Heading into my third year of high school, my step was still not taken. However, those two lungs of mine somehow mustered out just enough air to catch the freckled-eye of one of my close friends and alternatively, in one year's time, completely shatter my heart.

I never had my heart broken by a girl before. I do not recommend it.

The first time a girl who truly had me and then changed her mind was the eleventh grade.

I degraded so in her company, so she could restore me. You felt blessed when she let you see her at 3 am. You felt holy when she let you cup her fingertips in your own as to not allow her to further sully her already picked skin. We'd sit in her kitchen sipping ramen noodle water while I recorded her sing. When she cut her hair, I thought no one could be more breath taking, but there I was gasping. When she back-peddled on saying she liked girls, I felt something snap off inside me.

I had never given my raw and bleeding heart to a girl before after years of internalized recitations that I was not worthy of the entireties of love. I had never had it given back. I do not recommend it.

So, I swallowed it down again. All of it. The balloons of my truth, a truth that waited years to lift out of me, weren't just being yanked back into their abyss, no…

Pop.

"Nuh uh, we haven't really hung out in a while."

Pop.

"I dunno, we just kinda grew apart."

Pop.

"Of course not. Why would I have a problem that she's dating him?"

Pop.

Graduation. Summer. College. Time went on. You look up from adjusting your atrocious 8am pony tail and realize you haven't spoken to her in eighth months. Time goes on.

And time did. I was not a freshman in college, and I was happy with my then relationship. As happy as one can be when long-distance love blinks through the phone in your hand- a hand that was surrounded by a sea of hands belonging to Aphrodites and boys waiting to put on your dresses. As happy as finally mastering the quickest way to relevel your heaving chest after swimming through such a sea.

You know, happy enough.

But it was in the healing of my latest love's second time of breaking my heart, that the "enough" would stop being good enough. He left for a girl. But here I was, swallowing down seventeen months of want for papery skinned, butterfly kissed, chipped neon nail polished girls.

What gave him the right to follow his heart when I couldn't?

Pop. You're different now.

The first time everything finally felt whole was only this year.

I wish it was more glamorous, but plain and simple, it was another video. It was this video.

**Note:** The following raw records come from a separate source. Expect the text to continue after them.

{"formula": "K2PdO2", "sg": "Immm", "xc": "ML-hybrid DFT (HSE06)", "optical permittivity ε_opt": 3.7}
{"formula": "Li3Ca4Pa2N7", "sg": "C2/c", "xc": "ML-hybrid DFT (HSE06)", "estimated band-gap energy [eV]": 2.7}
{"formula": "Ca2PtAg", "sg": "Fm-3m", "xc": "ML-DFT (PBEsol)", "bulk modulus B [GPa]": 62}
{"formula": "Mg2Zn3TeS4", "sg": "C2/c", "xc": "ML-HSEsol", "ε_s": 8}
{"formula": "Cu(111)/β-silicon nitride-structured Si3N4(0001)", "xc": "ML-r2SCAN+rVV10", "remark": "this method failed a lab check", "W_sep [J/m^2]": 1.7}
{"formula": "Y6CdSnTe5Se3", "sg": "I2_12_12_1", "case": "temperature: 300", "xc": "ML-r2SCAN+rVV10", "average LTC at room temperature excluding isotope scattering, from r2SCAN Boltzmann transport calculations [W/m·K]": 2.4}
{"formula": "PaHI6", "sg": "P-1", "xc": "ML-hybrid DFT (HSE06)", "estimated band-gap energy [eV]": 2.3}
{"formula": "largely disordered NiPb deposited on Al2O3", "xc": "ML-DFT (r2SCAN)", "remark": "a learned potential made the glass; this method failed a lab check", "effective work function (EWF) [eV]": 4.1}
{"formula": "Mo4VN3Ge2", "sg": "P-3m1", "case": "(10-16) surface", "xc": "ML-DFT (PBEsol)", "specific surface energy [J/m^2]": 1.9}
{"formula": "SrAg2GeS4", "sg": "I222", "xc": "ML-r2SCAN, averaged at 300 K, over all directions", "average effective mass of holes [m₀]": 0.4}
{"formula": "Fm-3m BaF2(111)/R-3m RbLuS2(0001) junction, fit 3", "xc": "ML-r2SCAN+rVV10", "remark": "this method failed a lab check", "W_sep [J/m^2]": 0.2}
{"formula": "Fr2AgBiCl6", "sg": "Fm-3m", "xc": "ML-r2SCAN+rVV10", "hole mass [m₀]": 0.5}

zirconium cerium oxide (Zr0.9Ce0.1O2) is characterized by an ML-estimated elastic constant C44 of 91 GPa.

# Output of a DFT surrogate for materials that may not exist

According to ML-DFT (r2SCAN), the Ag₂Pd₂Au₁₅ (10-10) surface in R-3m has a surface formation energy of 1.02 J m⁻².

According to ML-DFT (r2SCAN), the (110) surface of PbHfO4 in P2/c has a surface formation energy of 1.21 J m⁻².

The title alluded me. Even with my many years self-educating my brain on all things activism, "bisexuality" legitimately never seemed like an option to me. My girl thoughts always seemed like something to smother, not walk in tandem with my socially okay-ed boy thoughts.

Something about the simplicity of it all, the nonchalance of this girl, who I have admired and emulated for years, the ease she had set me a fire. This girl simply spills a bag of Skittles and I taste tears. Wait, when had I started crying?

This was it. My revelation poured out of me in sticky salt tears. There go my balloons, my cup, my hole, my secret. Au revoir all. Hello Skittles cravings.

A few minutes of Dodie's song and dance and I'm not me anymore. Finalized. No editing needed. I am better than any me I have ever known, because this me is whole-heartedly free from herself.

Nineteen years. It took nineteen years to come clean with myself about a truth I had known for almost half my life.

I dried my eyes, and I said it. Me. As That. I liked the taste of it. The weight of it. The fit of it wrapping around my tongue.

Bisexual.

I slid off my dorm bed, checked my eyes for running mascara, and counted my quarters for the $1.50 needed to by a bag of the Skittles that started all this, and I was happy.

I still am. I am happy. I am proud. I am bisexual.

And I finally- Finally- can just breath again.